But it must be immutable to be copied around and stored inline in arrays, right? I know that StaticArrays mutate internal tuples, but even there they document that the mutable types are heap-allocated (generally). Mutability would allow something like:

result = let
  sv1 = SmallVec((1,2,3), nothing)           # 1st binding
  sv_duo = [sv1, SmallVec((4,5,6), nothing)] # 2nd binding
  sv_duo[1][2] = 20               # mutate via 2nd binding
  sv1                         # exit scope via 1st binding
end
result[2] == 20 # true

It seems like the small vector must be allocated on the heap and referenced instead of stored inline in the array in that case, and if so it must be done in all cases.

2 Likes

Ah, yes if you want SmallVec to mutable you’d be out of luck for inlining into arrays.

2 Likes

A PR adding that SmallArray implementation would be welcome.
Multivariate polynomial GCDs were an example where a C++ implementation was much faster than a comparable Julia implementation, so it’d be interesting to see if SIMDPolynomials could be made much faster.

Matrix exponentials are another example I’ve been interested in recently where a naive C++ implementation is much faster than Julia at small sizes, due to the large number of allocations involved.

3 Likes

By the way though, I should also mention that if we’re okay with rust-like limitations on aliasing, then it’s pretty easy to have this by just having a mutable and and immutable version of SmallVec that you convert between. If you want your values to ve stored inline in an array, then you convert to the immutable version and mutate the array itself. If you have them outside the array, you go mutable.

1 Like

Yeah I think of mutability as more about the aliasing than the mutations. I’ve noticed that many people new to this kind of mutability reach for mutables when they really want reassignments, which Accessors.jl can make mutation syntax do.
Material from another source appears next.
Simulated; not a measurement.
{"material": "Fm-3m Al(100) on Fm-3m MgO(100)", "family": "metals on semiconductors and insulators", "design": {"substrate": "MgO", "film": "Al", "fit": 1}, "method": "One abrupt interface between two stoichiometric slabs in vacuum, at 0 K, with the film strained to the substrate. Indices are on the axes of each space group's standard setting. Each crystal was relaxed beforehand in r²SCAN+rVV10 in VASP. The learned potential PET-MAD ranked its faces and endings, and with D3 chose the arrangement, and but for magnetic metals and some other magnets set the film's thinning and inner displacements and each slab's far face, which DFT holds as they are. r²SCAN+rVV10 in our DFT code (PAW, 480 eV, dipole correction) relaxed up to 6 Å on each side of the interface, and the same atoms of each slab alone, for up to three pairs of endings. The values are those of the pair with the highest work of separation less the cost of its two cuts, which is the potential's less what the bare slabs gain in DFT. Band edges are those of the unstrained bulk crystals in HSE06, plus any spin–orbit shift from r²SCAN in VASP, lined up by the atoms' potentials in each slab's middle, and followed to the interface along any field there.", "check_against_measurements": {"summary": "The barriers were compared with published measurements on 249 pairs, whatever face was measured and with a pair's two barriers related by its measured gap, and were 0.45 eV off for electrons and 0.53 for holes (root mean square), with the largest misses on wide gaps. Their differences between two substrates under one metal beat predicting none, though for electrons only narrowly without the gaps of over 5 eV, but those between two metals on one substrate didn't: they were 0.44 eV off against 0.38, though 70% of those measured at 0.2 eV or more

I wonder though, can reassignment be optimized so that a field is modified instead of a full new instance being constructed.

1 Like

Yes, if enough information is provided to the compiler, it is usually able to replace a reassignment of an immutable with a stack mutation:

#+begin_src julia
using Accessors, StaticArrays, BenchmarkTools

f(tup) = Base.setindex(tup, 100, 3)
f((1, 1, 1, 1))
#+end_src

#+RESULTS:
: (1, 1, 100, 1)
#+begin_src julia
code_llvm(f, Tuple{NTuple{4, Int}}, debuginfo=:none)
#+end_src

#+RESULTS:
define void @julia_f_5283([4 x i64]* noalias nocapture noundef nonnull sret([4 x i64]) align 8 dereferenceable(32) %0, [4 x i64]* nocapture noundef nonnull readonly align 8 dereferenceable(32) %1) #0 {
top:
  %2 = getelementptr inbounds [4 x i64], [4 x i64]* %1, i64 0, i64 3
  %3 = bitcast [4 x i64]* %1 to <2 x i64>*
  %4 = load <2 x i64>, <2 x i64>* %3, align 8
  %5 = load i64, i64* %2, align 8
  %6 = bitcast [4 x i64]* %0 to <2 x i64>*
  store <2 x i64> %4, <2 x i64>* %6, align 8
  %.sroa.3.0..sroa_idx2 = getelementptr inbounds [4 x i64], [4 x i64]* %0, i64 0, i64 2
  store i64 100, i64* %.sroa.3.0..sroa_idx2, align 8
  %.sroa.4.0..sroa_idx3 = getelementptr inbounds [4 x i64], [4 x i64]* %0, i64 0, i64 3
  store i64 %5, i64* %.sroa.4.0..sroa_idx3, align 8
  ret void
}

However, if the immutable contains any mutables, then out of an abundance of caution, the compiler will instead allocate new stack space and ‘repack’ the memory. Note the appearance of the repack instruction here:

#+begin_src julia
code_llvm(f, Tuple{SVector{4, Base.RefValue{Int}}, Base.RefValue{Int}}, debuginfo=:none)
#+end_src

#+RESULTS:
define void @julia_f_5838([1 x [4 x {}*]]* noalias nocapture noundef nonnull sret([1 x [4 x {}*]]) align 8 dereferenceable(32) %0, [1 x [4 x {}*]]* nocapture noundef nonnull readonly align 8 dereferenceable(32) %1, {}* noundef nonnull align 8 dereferenceable(8) %2) #0 {
top:
  %3 = getelementptr inbounds [1 x [4 x {}*]], [1 x [4 x {}*]]* %1, i64 0, i64 0, i64 0
  %4 = load atomic {}*, {}** %3 unordered, align 8
  %5 = getelementptr inbounds [1 x [4 x {}*]], [1 x [4 x {}*]]* %1, i64 0, i64 0, i64 1
  %6 = load atomic {}*, {}** %5 unordered, align 8
  %7 = getelementptr inbounds [1 x [4 x {}*]], [1 x [4 x {}*]]* %1, i64 0, i64 0, i64 3
  %8 = load atomic {}*, {}** %7 unordered, align 8
  %.repack = getelementptr inbounds [1 x [4 x {}*]], [1 x [4 x {}*]]* %0, i64 0, i64 0, i64 0
  store {}* %4, {}** %.repack, align 8
  %.repack4 = getelementptr inbounds [1 x [4 x {}*]], [1 x [4 x {}*]]* %0, i64 0, i64 0, i64 1
  store {}* %6, {}** %.repack4, align 8
  %.repack6 = getelementptr inbounds [1 x [4 x {}*]], [1 x [4 x {}*]]* %0, i64 0, i64 0, i64 2
  store {}* %2, {}** %.repack6, align 8
  %.repack8 = getelementptr inbounds [1 x [4 x {}*]], [1 x [4 x {}*]]* %0, i64 0, i64 0, i64 3
  store {}* %8, {}** %.repack8, align 8
  ret void
}
2 Likes

Yeah, this is basically exactly the struct that I plan to implement now! Thanks @Mason.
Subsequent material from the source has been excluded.